Abstract Sixteen papers representing the petroleum geology of the Arctic, Russia and former Soviet Union were presented over the first day and a half of PGC VII. The region is huge, diverse and has generated a great deal of excitement and outside investment in the industry over the 20 years since the collapse of the Soviet Union. The Arctic region in particular has significance as perhaps the last great frontier hydrocarbon province on Earth. The region is large, approximately 5000 km across a polar view north of the Arctic Circle (Fig. 1 ). Importantly, from an oil and gas exploration perspective, the Arctic Ocean has the most extensive continental shelf area of any ocean basin ( c . 50% of offshore area). Much of this sits in the broad Russian offshore Arctic in water depths of less than 50 m.
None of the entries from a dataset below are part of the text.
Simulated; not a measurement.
{"formula": "CsLaZn2Cl8", "space_group": "R-3", "property": "spin–orbit splittings at the band edges", "method": {"name": "r²SCAN with spin–orbit coupling", "program": "dft", "known_error": "In our tests on 11 semiconductors with no atom heavier than tellurium, r²SCAN's split-off energies were typically 5% under the measured ones (in Carrier and Wei, arXiv:cond-mat/0403409), while its gaps are usually too narrow, and its spin splittings have had only one test against measurement (Sakano et al., arXiv:1205.3005)."}, "notes": ["The bands, and so the gap, were made self-consistent with spin–orbit coupling, with no atom moved.", "The crystal has an inversion, which with time reversal keeps every level twofold, so no band's spins are split.", "Coordinates of k are in the reciprocal axes of the conventional cell.", "The remaining notes are on the crystal's structure and ground state.", "The gap of a halide in r²SCAN+rVV10 is typically 25 to 35% too narrow, by our tests."], "structure": {"cell": {"a": 6.469, "c": 27.936}, "sites": [["Cs", "3a", 0, 0, 0], ["La", "3b", 0, 0, 0.5], ["Zn", "6c", 0, 0, 0.2563], ["Cl", "6c", 0, 0, 0.3344], ["Cl", "18f", -0.0051, 0.3513, 0.4422]], "relaxed_in": "r²SCAN+rVV10", "starting_structure": "a calculated one from the Alexandria database"}, "values": {"r²SCAN_gap_without_the_coupling_eV": 3.98, "r²SCAN_gap_with_the_coupling_eV": 3.89, "valence_top_at": "Γ", "conduction_bottom_at": "zone-boundary point k = (0, 0, 1.5)", "valence_spin_splitting_meV": 0, "valence_spin_splitting_coefficient_α_eV_Å": 0, "conduction_spin_splitting_meV": 0, "conduction_spin_splitting_coefficient_α_eV_Å": 0}, "ground_state": {"method": "r²SCAN+rVV10", "program": "dft", "energy_above_hull_meV_per_atom": 56, "magnetic_order": "none"}, "notes_on_the_results": {"notes": ["Without the coupling, neither edge is a threefold level that lies clear of the other bands, so no split-off energy is given."]}, "run_times": {"this_property": ["r²SCAN single point, 2 runs (12 atoms): 9 s (32 k-points) and 20 s (196 k-points) on 4 vCPUs (Intel Xeon).", "r²SCAN single point with band energies (12 atoms, 32 k-points, bands at 51 k-points): 8 s on 16 vCPUs (Intel Xeon).", "r²SCAN single point with band energies, 2 runs (12 atoms, 32 k-points): 17 s (bands at 30 k-points) and 19 s (bands at 41 k-points) on 4 vCPUs (Intel Xeon).", "r²SCAN+SOC single point with band energies (12 atoms, 32 k-points, with a search for the band edges over many further k-points): 9 s on 16 vCPUs (Intel Xeon).", "Together these used 8.9 vCPU-minutes."]}}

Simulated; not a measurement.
{"formula": "RbNiH3", "space_group": "P6_3/mmc", "property": "electric field gradients and quadrupole couplings", "method": {"name": "r²SCAN", "program": "our DFT code", "known_error": "In our tests on 74 crystals, none a known magnet or with a U, 83 quadrupole couplings lay typically 10% from the measured ones, but small ones can be far off, and in four salts with nearly degenerate d orbitals Fe's Mössbauer splittings were mostly 1.6 to 3 times too large."}, "notes": ["The gradients are for atoms at rest. Vzz is the tensor's principal value of largest size. A coupling is the size of eQVzz/h, for the isotope's tabulated quadrupole moment Q (Stone, IAEA, INDC(NDS)-0833, 2021).", "The gradient at Ni is less sure than the known error says. In our repeats of gradients over 0.3 × 10²¹ V/m² that passed our other checks, our DFT code's and VASP's sizes differed by over a quarter at 17 of 48 sites of Ni and 12 of 44 of Ir, against 4% of all others.", "The gradients are those of the magnetic state, whose order, uneven filling of the orbitals or slight distortion can give a site a gradient or an asymmetry that the structure's symmetry forbids. Where it makes a site's atoms differ, the largest is given. An NQR line leaves out the hyperfine field of that order, which would split it.", "Our tests had no ²H.", "The remaining notes are on the crystal's structure and ground state.", "r²SCAN can choose the wrong magnetic order, or give one to a crystal that really has none."], "caution": "The crystal's structure or ground state is in some doubt; see the notes after the results.", "structure": {"cell": {"a": 5.863, "c": 4.65}, "sites": [["Rb", "2c", "1/3", "2/3", 0.25], ["Ni", "2a", 0, 0, 0], ["H", "6h", 0.8803, 0.7606, 0.25]], "relaxed_in": "r²SCAN", "starting_structure": "a calculated one, made by putting other elements into a structure from the Materials Project or the Crystallography Open Database and relaxing it with the learned potential PET-OMat"}, "values": {"sites": {"Rb": {"Vzz_1e21_V_per_m2": 4.69, "asymmetry": 0.03, "Vzz_axis": "along c", "isotope": "87Rb", "quadrupole_coupling_size_MHz": 15.1, "highest_NQR_line_MHz": 7.57}, "Ni": {"Vzz_1e21_V_per_m2": -2.63, "asymmetry": 0.0, "isotope": "61Ni", "quadrupole_coupling_size_MHz": 10.3, "highest_NQR_line_MHz": 5.16}, "H": {"Vzz_1e21_V_per_m2": -0.49, "asymmetry": 0.39, "isotope": "2H", "quadrupole_coupling_size_MHz": 0.034, "highest_NQR_line_MHz": 0.029}}}, "ground_state": {"method": "r²SCAN", "program": "our DFT code", "energy_above_hull_meV_per_atom": 0, "magnetic_order": "antiferromagnetic"}, "notes_on_the_results": {"notes": ["The remaining notes are on the crystal's structure and ground state.", "Without a U, the gap in r²SCAN of a compound with moments on an open d shell can be several times too narrow."]}, "run_times": {"this_property": ["Our DFT code, r²SCAN single point with electric field gradients (20 atoms, 144 k-points, spin-polarised): 18 s on 16 vCPUs (Intel Xeon)."]}}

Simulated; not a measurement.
{"formula": "La5RhZn4", "space_group": "P4/mmm", "property": "Bader charges", "method": {"name": "r²SCAN, with Bader's analysis of the density", "program": "our DFT code", "known_error": "In our tests on over 100 crystals, our DFT code's and VASP's mean charges of an element differed by 0.01 e in the median, and by about 0.3 e at most, in perchlorates, where our DFT code's match a calculation with all the electrons."}, "notes": ["Sites are numbered by element in the order of the structure's list, and are given only where an element's atoms differ by 0.05 e or more.", "A Bader charge is not an oxidation state: in a salt it's usually smaller, and in an alloy it also counts how the atoms share the space.", "Our own script averages the atoms' charges, and gives any maximum of the density on a bond between two like atoms of a non-metal or metalloid to those atoms.", "Electrons between the atoms, as in an electride, count as an atom's unless the density has a maximum there."], "values": {"mean_charges_e": {"La": 1.17, "Rh": -1.54, "Zn": -1.08}, "charges_of_unlike_sites_e": {"La1": 1.11, "La2": 1.12, "La3": 1.25, "Zn1": -1.1, "Zn2": -1.05}, "mean_basin_volumes_Å3": {"La": 24.6, "Rh": 27.1, "Zn": 26.7}}, "structure": {"cell": {"a": 3.723, "c": 18.538}, "sites": [["La", "1a", 0, 0, 0], ["La", "2g", 0, 0, 0.2034], ["La", "2g", 0, 0, 0.4106], ["Rh", "1d", 0.5, 0.5, 0.5], ["Zn", "2h", 0.5, 0.5, 0.1019], ["Zn", "2h", 0.5, 0.5, 0.3035]], "relaxed_in": "r²SCAN", "starting_structure": "a calculated one from the Alexandria database"}, "ground_state": {"method": "r²SCAN", "program": "our DFT code", "energy_above_hull_meV_per_atom": 40, "magnetic_order": "none"}, "run_times": {"this_property": ["Our DFT code, r²SCAN single point with Bader charges (10 atoms, 507 k-points): 41 s on 4 vCPUs (AMD EPYC)."]}}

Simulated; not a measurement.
{"formula": "CdSnAs2", "space_group": "I-42d", "property": "vacancy", "of": {"defect": "Sn vacancy", "ends_as": "As on Sn's site beside a vacancy of As", "charge": 0}, "method": {"name": "r²SCAN+rVV10 supercell, relaxed in a fixed cell", "program": "dft", "known_error": "In 25 pure metals the vacancy's energy was 0.3 eV from the measured one on average and up to 1.1 eV off; no alloy or metallic compound was checked, and of magnetic compounds only two oxides, whose O vacancies were 0.3 and 0.9 eV too high."}, "notes": ["It is in a supercell of 48 atoms that repeats every 11.4 Å.", "Its cell was run without spin, so no moment was looked for.", "In the compound the chemical potential of Sn is at most its element's, and wherever it is lower, the vacancy costs less by as much.", "The values leave out spin–orbit coupling."], "caution": "The crystal's structure or ground state is in some doubt; see the notes after the results.", "structure": {"cell": {"a": 6.116, "c": 11.964}, "sites": [["Cd", "4a", 0, 0, 0], ["Sn", "4b", 0, 0, 0.5], ["As", "8d", 0.2541, 0.25, 0.125]], "relaxed_in": "r²SCAN+rVV10", "starting_structure": "a calculated one from the Materials Project"}, "values": {"formation_energy_with_its_atom_put_in_its_element_eV": 1.96, "the_same_with_no_atom_moved_eV": 4.53, "element_as": "grey Sn (space group Fd-3m)", "change_of_net_moment_muB": null}, "ground_state": {"method": "r²SCAN+rVV10", "program": "dft", "energy_above_hull_meV_per_atom": 0, "magnetic_order": "none"}, "notes_on_the_results": {"notes": ["Relaxing moves the nearest atoms: 4 As by 0.13 to 2.44 Å inwards. One As atom moves into the empty site and leaves its own, so the defect is an antisite beside a vacancy of As. The distances that shorten by 0.4 Å or more, to under 3.6 Å, are 3 As–As from 4.27 to 2.49 Å.", "A learned potential (PET-OMat) gave DFT its first guess. It also pushed the atoms around this vacancy to look for other minima, and found two low ones. One of those led DFT to the form that counts. Such a search can miss a still lower one. Also relaxed: the same site from another pushed guess, 0.02 eV higher (its largest move is As's 2.49 Å and its shortest new contact is As–As at 2.48 Å).", "The remaining notes are on the crystal's structure and ground state.", "The ground state's bands, in r²SCAN+rVV10, touch or overlap only slightly, and that functional can close a real gap."]}, "run_times": {"this_property": ["The learned potential PET-OMat, relaxations of a supercell with a vacancy (47 atoms, 1 defect position): 44 s on 16 vCPUs (AMD EPYC).", "r²SCAN+rVV10 relaxation in a fixed cell, 4 runs (12 k-points): from 75 s (48 atoms, 6 steps) to 4.0 min (47 atoms, 17 steps) on 16 vCPUs (AMD EPYC), summing to 8.2 min.", "r²SCAN+rVV10 single point, 4 runs: from 41 s (8 atoms, 720 k-points) to 4.4 min (47 atoms, 120 k-points) on 16 vCPUs (AMD EPYC), summing to 10 min.", "r²SCAN+rVV10 single point (8 atoms, 72 k-points): 24 s on 4 vCPUs (AMD EPYC).", "Together these used 5.1 vCPU-hours.", "Its runs, timed or not, include those on the perfect crystal, but not any shared ones behind its element's energy."]}}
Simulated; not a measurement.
{"formula": "FeAl2O4", "space_group": "Imma", "property": "Bader charges", "method": {"name": "r²SCAN+U (U = 2.5 eV on Fe), with Bader's analysis of the density", "program": "our DFT code", "known_error": "In our tests on over 100 crystals, our DFT code's and VASP's mean charges of an element differed by 0.01 e in the median, and by about 0.3 e at most, in perchlorates, where our DFT code's match a calculation with all the electrons."}, "notes": ["Sites are numbered by element in the order of the structure's list, and are given only where an element's atoms differ by 0.05 e or more.", "A Bader charge is not an oxidation state: in a salt it's usually smaller, and in an alloy it also counts how the atoms share the space.", "Our own script averages the atoms' charges, and gives any maximum of the density on a bond between two like atoms of a non-metal or metalloid to those atoms.", "The remaining notes are on the crystal's structure and ground state.", "In our tests on oxides, the gap in r²SCAN with a U missed measured ones by 0.5 eV on average, and was about as often too wide as too narrow.", "r²SCAN+U can choose the wrong magnetic order, or give one to a crystal that really has none."], "caution": "The crystal's structure or ground state is in some doubt; see the notes after the results.", "values": {"mean_charges_e": {"Fe": 1.44, "Al": 2.57, "O": -1.65}, "charges_of_unlike_sites_e": {"O1": -1.61, "O2": -1.68}, "mean_basin_volumes_Å3": {"Fe": 8.5, "Al": 3.5, "O": 13.0}}, "structure": {"cell": {"a": 5.63, "b": 5.813, "c": 8.232}, "sites": [["Fe", "4c", 0.25, 0.25, 0.25], ["Al", "4a", 0, 0, 0], ["Al", "4e", 0, 0.25, 0.6355], ["O", "8h", 0, 0.0087, 0.7691], ["O", "8i", 0.2354, 0.25, 0.9924]], "relaxed_in": "r²SCAN+U (U = 2.5 eV on Fe)", "starting_structure": "a calculated one from the Alexandria database"}, "ground_state": {"method": "r²SCAN+U", "program": "our DFT code", "energy_above_hull_meV_per_atom": 73, "magnetic_order": "antiferromagnetic"}, "notes_on_the_results": {"notes": ["The remaining notes are on the crystal's structure and ground state.", "The crystal lies 73 meV per atom above another structure of this formula, one from the Materials Project in space group I4_1/amd.", "The lowest calculated mixture of competing phases rests on the fitted energy of Fe, with which that metal's compounds are usually off by 0.1 eV for each of its atoms, and seldom by over 0.3. Alloys and other metal-rich compounds of Fe are left out in r²SCAN+U, and one of them might lower the mixture."]}, "run_times": {"this_property": ["Our DFT code, r²SCAN+U single point with Bader charges (28 atoms, 150 k-points, spin-polarised): 25 s on 16 vCPUs (AMD EPYC)."]}}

There are numerous sedimentary basins in the Arctic, some well known, but most poorly understood. Art Grantz (United States Geological Survey) and colleagues estimated resources at 114×10 9 barrels of undiscovered oil and 2000×10 12 standard cubic feet (SCF) of natural gas. If the estimates are correct, these hydrocarbons would account for more than a fifth of the world's undiscovered resources. This great prize, in a world of diminishing reserves, has recently brought territorial issues into focus between the five countries with claims in the Arctic Ocean (Russia, Norway, Denmark, Canada and the USA). All of this is taking place against a backdrop of increasing concern for the fragile Arctic environment.